Talks with China ‘frustrating’, says Tibetan PM

December 15, 2009

Phayul [Monday, December 14, 2009 13:13]
By Phurbu Thinley

Dharamsala, December 14: Describing the dialogues process with Chinese
leadership as being “frustrating and difficult”, the Prime Minister of
the Tibet’s government in exile Prof. Samdhong Rinpoche has urged
Australia to lobby China on its behalf.

Rinpoche said he managed to restore communication with Chinese
authorities, and eight formal dialogue sessions have been held, but did
not yield concrete results.

"The experience of dialogue process was rather frustrating and
difficult," he said.

The Tibetan Prime Minister was speaking to Radio Australia’s Connect
Asia Program during a visit to Melbourne to attend the Parliament of
World Religions last week.

Rinpoche, however, said each session gave the Tibetans a chance to
"clarify our position more specifically, and we are also able to
understand the mindset of the PRC leadership."

The Tibetan PM lamented the what he sees as economic interests taking
precedence over morality and a commitment to human rights.

"In the process of globalisation of economy and trade most of the
governments and multinational companies are ready to compromise the
human rights issue and the issue of justice. This is a very sad affair,"
he said.

In March 2008, demonstrations marking the 49th anniversary of a failed
uprising against Chinese rule broke out in the Tibetan capital Lhasa.
The unrest lasted several days and spread across the the three
traditional provinces of Tibet.

Tibetan Government-in-Exile based in Dharamsala, a small town in north
India, says according to the information it gathered till October this
year, 228 Tibetan have died under the Chinese crackdown. Of them it says
it has the names and other personal details of 118.

Rinpoche said since then, peaceful protests and demonstrations had
continued, and the conditions remained tense.

"The PRC leadership is using very brutal and repressive forces, and
everywhere the presence of military is overwhelming, and then the
sentences - including the death sentences - passed on various people in
detention since last year are very drastic," he said.

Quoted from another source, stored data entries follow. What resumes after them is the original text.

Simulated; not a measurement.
{"formula": "K2ScHCl6", "space_group": "C2/m", "property": "orbital make-up of the electronic states", "method": {"name": "r²SCAN+rVV10, with Löwdin's projections of the states", "program": "our DFT code", "known_error": "In our tests on 61 crystals, our DFT code and VASP agreed within 0.05 eV on a centre and 1 point on a share nine times in ten, but another choice of orbitals often changes a share by 10 to 60% of itself, and typically moves a centre by 0.1 eV, or by 0.3 for an early metal's d and 0.7 for a metal's p."}, "notes": ["Our DFT code projects the states on free atoms' orbitals, made orthogonal by Löwdin's method, and our own script averages over energy, so counts and shares are approximate.", "A shell's centre is the mean energy of the middle 80% of its filled states, over all its element's atoms, and its marks are the means around their 10% and 90% points. Its count includes its share of the bonds, so a formally empty shell has one too.", "Energies are from the valence-band top, and states are counted down to −12 eV, or −17 for K 3p, Sc 3d and Cl 3p. A shell may have gaps between its marks, so its centre is a mean and needn't be a level. Weight in a distant band can pull a mark far out, and the centre too.", "The shares of the highest filled and the lowest empty state are means over any states that are degenerate with them. Those within 0.3 eV can differ, since a flatter band nearby can outweigh that state.", "The rest of the states lies in shells that aren't named, such as most elements' outer s, or in no orbital, as between the atoms. Most metals' empty p shells aren't projected on, so their neighbours' counts and shares take in part of that weight.", "The d shell of Sc is wide enough to take in part of the neighbours' states, so its weight in the filled states can be too high.", "The remaining notes are on the crystal's structure and ground state.", "The gap of a halide in r²SCAN+rVV10 is typically 25 to 35% too narrow, by our tests."], "structure": {"cell": {"a": 9.184, "b": 11.162, "c": 6.6, "beta": 132.9}, "sites": [["K", "4g", 0, 0.2699, 0], ["Sc", "2c", 0, 0, 0.5], ["H", "2a", 0, 0, 0], ["Cl", "4h", 0, 0.2233, 0.5], ["Cl", "4i", 0.1748, 0, 0.0111], ["Cl", "4i", 0.3187, 0, 0.6344]], "relaxed_in": "r²SCAN+rVV10", "starting_structure": "a calculated one from the Alexandria database"}, "values": {"filled_shells": {"K 3p": {"electrons_per_atom": 6.0, "centre_eV": -11.55, "lower_mark_eV": -11.6, "upper_mark_eV": -11.5}, "Sc 3d": {"electrons_per_atom": 1.5, "centre_eV": null, "lower_mark_eV": null, "upper_mark_eV": -1.0}, "H 1s": {"electrons_per_atom": 0.5, "centre_eV": -5.76, "lower_mark_eV": -5.8, "upper_mark_eV": -5.3}, "Cl 3p": {"electrons_per_atom": 5.5, "centre_eV": -1.46, "lower_mark_eV": -3.1, "upper_mark_eV": -0.4}}, "shares_within_0.3_eV_of_the_valence_band_top_percent": {"Cl 3p": 98, "Sc 3d": 1, "the rest": 1}, "shares_within_0.3_eV_of_the_conduction_band_bottom_percent": {"Sc 3d": 86, "Cl 3p": 9, "H 1s": 1, "the rest": 4}, "shares_of_the_highest_filled_state_percent": {"Cl 3p": 99, "the rest": 1}, "shares_of_the_lowest_empty_state_percent": {"Sc 3d": 87, "Cl 3p": 8, "H 1s": 3, "the rest": 3}}, "ground_state": {"method": "r²SCAN+rVV10", "program": "our DFT code", "energy_above_hull_meV_per_atom": 34, "magnetic_order": "none"}, "notes_on_the_results": {"notes": ["Part of Sc 3d lies far down, among the s bands, which pull its lower mark down to −10.9 eV, and can pull its centre too, which comes out at −2.51 eV, so neither is given as a value.", "The highest energy at which K 3p holds most of the states is −11.44 eV, and the next band begins 5.55 eV above that.", "The remaining notes are on the crystal's structure and ground state.", "The crystal's relaxation began in space group P-1 with 10 atoms in the primitive cell, and ended within 0.03 Å of the higher symmetry of space group C2/m."]}, "run_times": {"this_property": ["Our DFT code, r²SCAN+rVV10 single point with density of states (10 atoms, 5×5×5 k-mesh, 10×10×10 k-mesh for the density of states): 48 s on 16 vCPUs (Intel Xeon)."]}}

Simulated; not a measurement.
{"formula": "Rb2LiUCl6", "space_group": "Fm-3m", "property": "electric field gradients and quadrupole couplings", "method": {"name": "r²SCAN+U (U = 1 eV on uranium)", "program": "dft", "known_error": "In our tests on 74 crystals, none a known magnet or with a U, 83 quadrupole couplings lay typically 10% from the measured ones, but small ones can be far off, and in four salts with nearly degenerate d orbitals Fe's Mössbauer splittings were mostly 1.6 to 3 times too large."}, "notes": ["The gradients are for atoms at rest. Vzz is the tensor's principal value of largest size. A coupling is the size of eQVzz/h, for the isotope's tabulated quadrupole moment Q (Stone, IAEA, INDC(NDS)-0833, 2021).", "Spin–orbit coupling is left out, which can move the gradients at and beside U. In our tests it moved some heavy elements' by next to nothing, and Bi's in Bi₂Se₃ by over half.", "The gradients are those of the magnetic state, whose order, uneven filling of the orbitals or slight distortion can give a site a gradient or an asymmetry that the structure's symmetry forbids. Where it makes a site's atoms differ, the largest is given. An NQR line leaves out the hyperfine field of that order, which would split it.", "The remaining notes are on the crystal's structure and ground state.", "The ground state's moments on uranium are the spins alone, without the orbital moments that spin–orbit coupling brings. The real moments on uranium, and their order, may be quite different, or they may vanish.", "In our tests on UO₂, CeO₂ and CeF₃, the gap in r²SCAN+U was about 1 to 3 eV too narrow (against the measured gaps in Chen and Kaltsoyannis, J. Phys. Chem. C 126, 11426, 2022; Lukens et al., Chemical Science, 2023; and Itoh et al., Journal of Luminescence, 2009).", "With spin–orbit coupling a gap in r²SCAN+U is usually too narrow, so it needn't be nearer the real one than the gap without.", "r²SCAN+U can choose the wrong magnetic order, or give one to a crystal that really has none."], "caution": "The crystal's structure or ground state is in some doubt; see the notes after the results.", "structure": {"cell": {"a": 10.576}, "sites": [["Rb", "8c", 0.25, 0.25, 0.25], ["Li", "4a", 0, 0, 0], ["U", "4b", 0.5, 0.5, 0.5], ["Cl", "24e", 0.241, 0, 0]], "relaxed_in": "r²SCAN+U (U = 1 eV on uranium)", "starting_structure": "a calculated one from the Alexandria database"}, "values": {"sites": {"Rb": {"Vzz_1e21_V_per_m2": 0.0}, "Li": {"Vzz_1e21_V_per_m2": 0.0}, "U": {"Vzz_1e21_V_per_m2": 0.0}, "Cl": {"Vzz_1e21_V_per_m2": 2.76, "asymmetry": 0.0, "Vzz_axis": "along ⟨100⟩ (along its bonds to Li and U)", "isotope": "35Cl", "quadrupole_coupling_size_MHz": 5.45, "highest_NQR_line_MHz": 2.72}}}, "ground_state": {"method": "r²SCAN+U", "program": "dft", "energy_above_hull_meV_per_atom": 42, "magnetic_order": "ferromagnetic", "kind_of_order_is_decided_in_this_method": false}, "notes_on_the_results": {"notes": ["Among the atoms of Cl, Vzz lies along 3 different directions.", "By Löwdin's projections, Cl's p orbital along the axis of Vzz holds 1.80 electrons, and the two across it 1.89 each on average. These counts move charge from anions to cations, so they compare only between sites with like neighbours, and to about 0.03 electron. In our tests an imbalance of under 0.2 electron followed the gradient poorly.", "The remaining notes are on the crystal's structure and ground state.", "The magnetic order is undecided, since the lowest states are too close to rank with confidence. The spins lie 7.5 Å or more apart and hardly couple, so they would be paramagnetic at all but the lowest temperatures.", "The electrons with a U may settle in several states, and this is the lowest that a search found in this cell."]}, "run_times": {"this_property": ["r²SCAN+U single point with electric field gradients (10 atoms, 128 k-points, spin-polarised): 25 s on 4 vCPUs (Intel Xeon).", "r²SCAN+U single point (10 atoms, 128 k-points, spin-polarised): 23 s on 4 vCPUs (Intel Xeon).", "Together these used 3.2 vCPU-minutes."]}}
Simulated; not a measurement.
{"formula": "MgV2O6", "space_group": "Pbcn", "property": "relaxed structure and formation energy", "method": {"name": "r²SCAN", "program": "dft", "known_error": "On oxides and halides in our tests, it missed measured formation enthalpies by 0.07 eV per atom and volumes by 1% on average. Its competing phases and elements may have used one too. Put on one zero, their energies agreed within 0.13 meV per atom in nine of ten, but about one magnetic run in fifty ended in another state."}, "notes": ["A learned potential took the relaxation's first steps, and DFT finished it. No distortion of lower symmetry was looked for, except any that an order of spins or orbitals brings, so the crystal may be unstable against one.", "The hull is built from a list of measured and predicted phases of these elements, in the same method. Most of those were relaxed by a learned potential and then loosely by DFT, which in a few left the potential's cell as it was.", "In our tests the cohesive energies of 22 transition metals missed by 0.4 eV per atom on average, and a compound carries its elements' errors in proportion.", "A label such as O1 counts that element's sites, in the structure's order.", "The formation energy is relative to hcp Mg, bcc V and O₂ molecules.", "A real form can lie above another if it is made at high pressure or temperature. DFT can also misrank two forms, as r²SCAN puts rutile above anatase, and hcp Co above bcc.", "In our tests on thirteen oxides of pentavalent V, the gap in r²SCAN was from 13% narrower than the measured one to 30% wider, and more often wider."], "caution": "Some of these results are doubtful; see the notes after them.", "values": {"formation_energy_eV_per_atom": -2.655, "energy_above_hull_meV_per_atom": 21, "cohesive_energy_eV_per_atom": 5.78, "band_gap_eV": 2.48, "gap_is_direct": false, "least_direct_gap_eV": 2.53, "density_g_per_cm3": 4.07, "volume_Å3_per_atom": 10.06, "magnetic_order": "none", "dimensions_of_bonding": 3, "is_polar": false, "nearest_neighbours_Å": {"V–O": 1.66, "Mg–O": 2.05}, "neighbours": {"Mg": "6 O (2 at 2.05, 2 at 2.06 and 2 at 2.16 Å) [MgO₆ octahedron, angles 77 to 107°]", "V": "6 O (3 at 1.66 to 1.75 and 3 at 2.02 to 2.26 Å) [VO₆ octahedron, uneven bonds, angles 76 to 105°]", "O1": "1 V at 1.66 Å and 2 Mg at 2.06 and 2.16 Å", "O2": "2 V at 1.75 and 2.03 Å and 1 Mg at 2.05 Å", "O3": "3 V (1 at 1.75, 1 at 2.02 and 1 at 2.26 Å)"}, "shortest_distances_of_other_pairs_Å": {"Mg–Mg": 3.15, "V–V": 3.16, "Mg–V": 3.32}, "lowest_mixture_of_other_formulas": [{"formula": "Mg2V2O7", "space_group": "P2_1/c", "share_of_atoms": 0.611, "formation_energy_eV_per_atom": -2.782, "structure_is_from": "the Materials Project"}, {"formula": "V2O5", "space_group": "P4/n", "share_of_atoms": 0.389, "formation_energy_eV_per_atom": -2.478, "structure_is_from": "our own calculations"}], "energy_above_that_mixture_meV_per_atom": 9}, "measured": ["Measured on MgV2O6 (C2/m): formation enthalpy -2200.5 kJ/mol (298 K).", "Measured on MgV2O6 (C2/m): formation enthalpy -2200 kJ/mol (298 K, Kubaschewski's thermochemical tables).", "Measured on MgV2O6 (C2/m): volume 11.28 Å³/atom (diffraction)."], "structure": {"cell": {"a": 13.548, "b": 5.57, "c": 4.8}, "sites": [["Mg", "4c", 0, 0.1825, 0.25], ["V", "8d", 0.1624, 0.3154, 0.7452], ["O", "8d", 0.0837, 0.1219, 0.6022], ["O", "8d", 0.0986, 0.401, 0.0476], ["O", "8d", 0.2464, 0.3617, 0.4021]], "relaxed_in": "r²SCAN", "before_relaxation": {"source": "a calculated one from the Materials Project", "space_group": "Pbcn", "cell": {"a": 13.592, "b": 5.568, "c": 4.805}, "sites": [["Mg", "4c", 0, 0.1836, 0.25], ["V", "8d", 0.1626, 0.3164, 0.7427], ["O", "8d", 0.0834, 0.1203, 0.6012], ["O", "8d", 0.0988, 0.4011, 0.0482], ["O", "8d", 0.246, 0.3625, 0.4015]]}}, "notes_on_the_results": {"notes": ["Through its 6 O, Mg shares edges with 2 Mg, and corners with 8 V. Through its 6 O, V shares edges with 2 V, and corners with 4 Mg and 4 V (V–O–V 131 to 133°).", "The crystal lies 21 meV per atom above another structure of this formula, one built by analogy with a form of NiV₂O₆, in space group C2/c. That structure has a formation energy of −2.676 eV per atom and 13.5 Å³ per atom, and is listed with 18 atoms in its primitive cell. On its own mesh of k-points, that structure's gap is 3.2 eV in r²SCAN.", "The V₂O₅ in the mixture lies 12 meV per atom below a measured form, which is in space group Pmmn (COD 2020756).", "Another structure of this formula, a measured one (COD 1522587) in space group C2/m, lies 8 meV per atom below the crystal.", "The relaxed crystal is itself among the listed phases, one from the Materials Project, and the Materials Project or the COD lists a sample in its space group.", "No moments survive from a start with parallel spins.", "The band gap is indirect, from Γ to a point near k = (0, 0.36, 0). The least direct gap lies at a point near k = (0, 0.25, 0). Here k is in the reciprocal axes of the conventional cell."]}, "run_times": {"relaxation_and_ground_state": ["The learned potential PET-OMat, first guess at the structure, which DFT may not use (36 atoms): 13 s on 4 vCPUs (AMD EPYC).", "r²SCAN single point, 2 runs (36 atoms): 32 s (100 k-points) and 44 s (24 k-points, spin-polarised) on 4 vCPUs.", "r²SCAN relaxation (36 atoms, 24 k-points, 6 steps): 23 s on 4 vCPUs (Intel Xeon 6975P-C).", "r²SCAN single point with band energies, 2 runs (36 atoms, 24 k-points): 13 s (bands at 28 k-points) and 14 s (bands at 77 k-points) on 16 vCPUs.", "r²SCAN single point with band energies (36 atoms, 24 k-points, bands at 14 k-points): 14 s on 4 vCPUs (AMD EPYC 9R45).", "Together these used 16 vCPU-minutes."]}}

The exile Tibetan government on Thursday, during the celebration of the
20th anniversary of the Dalai Lama winning Nobel Peace Prize in
Dharamsala, said it was committed to resume talks with Beijing on the
basis of the "memorandum" that was submitted to China last year.
Nevertheless, it maintained that there appeared “no hope for China to
change its hard-line policies to solve the appalling situation in Tibet"
in the present scenario.

At the last round of talks held in Beijing in October 2008, the
memorandum was handed to China on how to implement the constitution to
give Tibet cultural and spiritual autonomy. The memorandum was, however,
categorically rejected by China and the talks came to an abrupt halt
since then.

Rinpoche told Radio Australia he believes the Australian can be a
stronger advocate for Tibet with China.

"Since Australia has a good relation with (the People's Republic of
China) they can use their good offices for educating and persuading the
PRC leadership to consider the Tibet issue more seriously and find some
solution," he told Radio Australia.

In a statement issued Thursday, the top Tibetan negotiator Mr Lodi Gyari
said the Tibetan side was “currently under discussion with the Chinese
leadership on the next round of dialogue”.